As faculty at Fudan University in Shanghai in 1996-7 and then at Nankai University in Tianjin the following semester, I had the privilege of teaching contemporary American poetry to extraordinarily bright and talented students while also working with some of them to translate, collaboratively in this case, many of the most important young Chinese poets, whose poems the students all knew by heart, although my older colleagues often did not even know their names.
As faculty at Zhejiang University in Hangzhou in 2001-2, I was fortunate to share a classroom with 24 superb first-year graduate students, all of them women, while we explored the world of American literature as they prepared for the doctoral studies and eventual faculty positions that many of them have now achieved. That same year my wife (Ann Arbor) and I were finally able to explore the world of Chinese peasant art that had intrigued us from our first time teaching in China in 1987.
In the years that followed, we have often returned to Shanghai and Xi’an to meet the artists, to talk with them about their paintings and woodblock prints, and to gather and then exhibit one of the largest and most diverse collections of their work that exists. Meanwhile we have been able to create exhibitions of my wife’s photographs, travel to a small town to share in the tenth birthday celebration of the son of the woman who manages our residence hall cafeteria in Hangzhou, and serve as Santa Claus for hundreds of young (and old) Chinese who scarcely believe that any actual human being can exist with such a full white beard.
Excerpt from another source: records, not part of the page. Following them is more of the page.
Computed values

an optimally tuned hybrid (PBE-based) gives V2MgRb2Cs4O8Te [P-3m1] a tuned amount of Fock exchange in the short range of 44.4 % and a mean-square spread of the Wannier orbital chosen for optimal tuning of 3.93 Å².

HSE gives BaB5C2N2H3 [Cm] a formation energy of -0.63 eV per atom.

r²SCAN gives Hf2Zr3Ge5 [R-3m] a B_0 of 118 GPa.

r2SCAN+rVV10 gives Al5As3S3 [I212121] an elastic shear modulus of 34 GPa and a tensile modulus of 85 GPa.

r²SCAN predicts that Al3CuHfLu [R3m] has a cell volume per atom of 17.2 Å³ per atom.

r²SCAN predicts that V3FeN4 [Cm] has a cell volume per atom of 8.9 Å³ per atom.

RPBE predicts that the (116) face of Ni3SmGe3 [I4/mmm] (remark: on (116), nearest to Ge and Ni) has a dissociation barrier of adsorbed CO2 (RPBE) of 1.14 eV, a RPBE energy barrier for dissociative chemisorption of CO2(g) of 0.65 eV, an E_ads(dissociated CO2, adjacent fragments, RPBE) of 0.22 eV and a DFT-RPBE transition state energy for dissociative chemisorption of CO2 of 0.65 eV.

r2SCAN+rVV10 predicts that GaCsF3 [Fm-3m] has an elastic shear modulus of 17 GPa and a tensile modulus of 44 GPa.

r²SCAN predicts that AuAs2 [Pbcn] has a net spin moment of 0.00 Bohr magnetons per atom.

r2SCAN+rVV10 predicts that RbGa2Ge [I4/mmm] has a ρ_calc of 3.81 g cm⁻³, an energy relative to the most stable decomposition products of 128 meV/atom and a cohesive energy per atom of 2.82 eV per atom.

r²SCAN gives Sc3YO6 [Ia-3] a formation energy of -3.83 eV per atom.

r²SCAN predicts that Li2LaBC2 [I4/mmm] has a formation energy of -0.22 eV per atom.

r²SCAN predicts that Zr3AlGeSiSe3 [P-4m2] has a B_0 of 112 GPa.

PBE0 gives Ti8LaCa6LiO24 [Pm] a cell volume per atom of 11.2 Å³ per atom.

r²SCAN gives TiNi5Pt5ZnAl8 [I-4m2] a cell volume per atom of 13.3 Å³ per atom.

r2SCAN+rVV10 gives BiSbS3 [Pnma] a B_0 of 34 GPa.

r²SCAN gives BeMnMoNb3Si2 [C2/m] a largest local moment of 2.72 Bohr magnetons, a saturation magnetisation μ_0M_s of 0.00 T, a magnitude of the spin polarisation of the Fermi-level density of states of 0.00 % and an energy of the lowest non-ferromagnetic order relative to the ferromagnetic state of -61 meV per magnetic atom.

r²SCAN predicts that the (001) face of NiTbB [P4/nmm] has a WF of 3.32 eV.

r2SCANh predicts that PdDySb [F-43m] (remark: 4f levels left out) has a calculated E_g^dir of 1.46 eV and a calculated fundamental gap including spin–orbit effects of 0.53 eV.

r2SCAN+rVV10 gives Cs9SbTe3 [Pm-3m] a cell volume per atom of 54.6 Å³ per atom.

an optimally tuned hybrid (PBE-based) gives In2Ag2SiS6 [Cc] a tuned amount of Fock exchange in the short range of 27.3 % and a mean-square spread of the Wannier orbital chosen for optimal tuning of 2.05 Å².

r²SCAN predicts that Hf8W8C16H [P-6m2] (no spin) has a cell volume per atom of 10.9 Å³ per atom.

r²SCAN gives La3CmW6O24 [P1] an elastic shear modulus of 31 GPa and a tensile modulus of 80 GPa.

r²SCAN predicts that LiAu3Hf2O6 [C2/m] has a formation energy of -2.14 eV per atom.

r2SCAN+rVV10 predicts that Th2CBr [R-3m] (remark: with spin-orbit coupling) has an energy relative to the most stable decomposition products of 31 meV/atom.

r²SCAN gives a neutral O vacancy in HfTi2O6 [P-31m] (O-rich) a formation energy E_f of 6.07 eV.

the study of a defect (r2SCAN, against HSE06's band edges) gives the point defect V_O in Sn2ZrO6 [P-31m] an energy to form one oxygen vacancy in the most reducing (O-poor) limit, with the Fermi level at the centre of the band gap of 1.36 eV.

HSE predicts that Pr3AsO6 [Cmc21] (remark: 4f levels left out) has a calculated E_g^dir of 4.28 eV and a calculated fundamental gap including spin–orbit effects of 4.20 eV.

r²SCAN predicts that CoNi7OSe15 [P1] has a net spin moment of 0.00 Bohr magnetons per atom.

HSE gives MgBeS2 [Pna21] a calculated E_g^dir of 5.23 eV.

r²SCAN gives Fe3MnN5 [P3m1] a formation energy of 0.02 eV per atom.

r2SCAN+D4 gives rhombohedral graphite (C) [R-3m] a ρ_calc of 2.26 g cm⁻³, an energy relative to the most stable decomposition products of 0 meV/atom and an electronic density of states at the Fermi level N(E_F) of 0.00 per eV per atom. Measurements on C (graphite, P63/mmc) find a density of 2.25 g/cm³ (fibre).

As the beard suggests, we are now old, and though we still return to visit friends, former students, and colleagues, we have begun to downsize. As we do so, we intend to help establish two centers that support and stimulate intercultural awareness: one in China for the study of North American society through an understanding of American poetry; one in the United States for the appreciation of Chinese culture through knowledge of everyday Chinese life as reflected in contemporary peasant paintings and ordinary artifacts. The Fulbright Commission—both directly and indirectly—has made possible our many years of work dedicated to world peace and mutual understanding among nations. Our Fulbright legacy is what we can offer to those who follow us.
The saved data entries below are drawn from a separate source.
With DFT-LDA, we obtain for ZrSiSe4 (space group I41/a) (remark: doubtful: it includes the strain energy of another functional's geometry) a formation energy of -0.7 eV per atom.
Calculations on W$_2$RuNi (space group P4/mmm) with SCAN yield a formation energy of 0.0 eV per atom.
With rSCAN, we obtain for HfTiSi$_2$O$_8$ (space group P3) (remark: doubtful: it includes the strain energy of another functional's geometry) a formation energy of -3.2 eV per atom.
With HSE06+D3(BJ), we obtain for Sb4Te2S (space group R-3m) a formation energy of -0.1 eV per atom.
With SOGGA, we obtain for Pt₄CoRhCu₈ (space group P2/m) (remark: doubtful: it includes the strain energy of another functional's geometry) a formation energy of 0.0 eV per atom.
With r2SCAN+D3(BJ), we obtain for Cu2Te (space group P21/c) a formation energy of 0.0 eV per atom. Measurements on Cu2Te (phase not stated) find a formation enthalpy of -10 kcal/mol, or -0.145 eV/atom (298 K).
Calculations on Mn2Fe3Pt3 (space group R-3m) with vdW-DF2 (remark: not the ground state; doubtful: it includes the strain energy of another functional's geometry) yield a formation energy of 0.1 eV per atom.
Calculations on TiTaNiSi$_5$ (space group P4/mmm) with vdW-DF (remark: doubtful: it includes the strain energy of another functional's geometry) yield a formation energy of 0.1 eV per atom.
Calculations on Cs$_2$Ca$_2$PAs (space group P4mm) with MACE-MPA-0 (machine-learned potential) yield a formation energy of -0.8 eV per atom.
Calculations on PbHg4S5 (space group I-4m2) with PET-OMat-S (machine-learned potential) yield a formation energy of -0.2 eV per atom.
With PET-OMat-S (machine-learned potential), we obtain for Ru$_4$Pt$_3$ (space group I4/mmm) a formation energy of 0.0 eV per atom.
Calculations on Sn$_2$Cd$_3$Se$_2$Te$_3$ (space group R-3m) with r2SCAN meta-GGA yield a formation energy of -0.4 eV per atom.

John Rosenwald – Fulbright to Germany 1965 & China 1996, 1997, 2001
In February 2022, we packed and prepared for shipping to China 95 cartons of books, about 5000 volumes total, which will form a portion of a center still not formally named, but that will be designated something like “The Center for Understanding of Western Culture through Study of Western Literature.” The Center will be located at Hangzhou Normal University in Hangzhou, Zhejiang Province. My most recent Fulbright grant was in 2001-2 at Zhejiang University in Hangzhou. My colleague and department chair there, Yin Qiping, later became chair at Hangzhou Normal, and asked my wife (Ann Arbor) and me to create at HZNU in 2012 and 2013 a new program in “Transdisciplinary Education.” Since then we have continued our commitment to working with Chinese faculty and students and to providing them with materials that will aid their study of cultures other than their own. We assume our contribution of books will be in place in Hangzhou by the beginning of the fall 2022 semester and are hoping to attend an inaugural celebration for the center. Meanwhile, we are negotiating the possibility of a second center or program, this one in the United States, that focuses on an increased understanding of Chinese culture through exposure to what some call “Chinese peasant art,” the national movement beginning in the 1950s toward encouraging ordinary Chinese workers, often farmers or members of a fishing community, to explore the process of creating art either through painting or through woodblock prints. Between 2002 and 2012 Ann and I accumulated perhaps one of the largest collections of such work, complemented by Ann’s photographs of the artists and their environment, and have organized substantial exhibitions in the American Midwest and New England. We are currently negotiating with a number of organizations regarding the eventual location of our collection and, we hope, the establishment of a “Center for the Understanding of Chinese Culture through Study of Chinese Peasant Art and Artifacts.”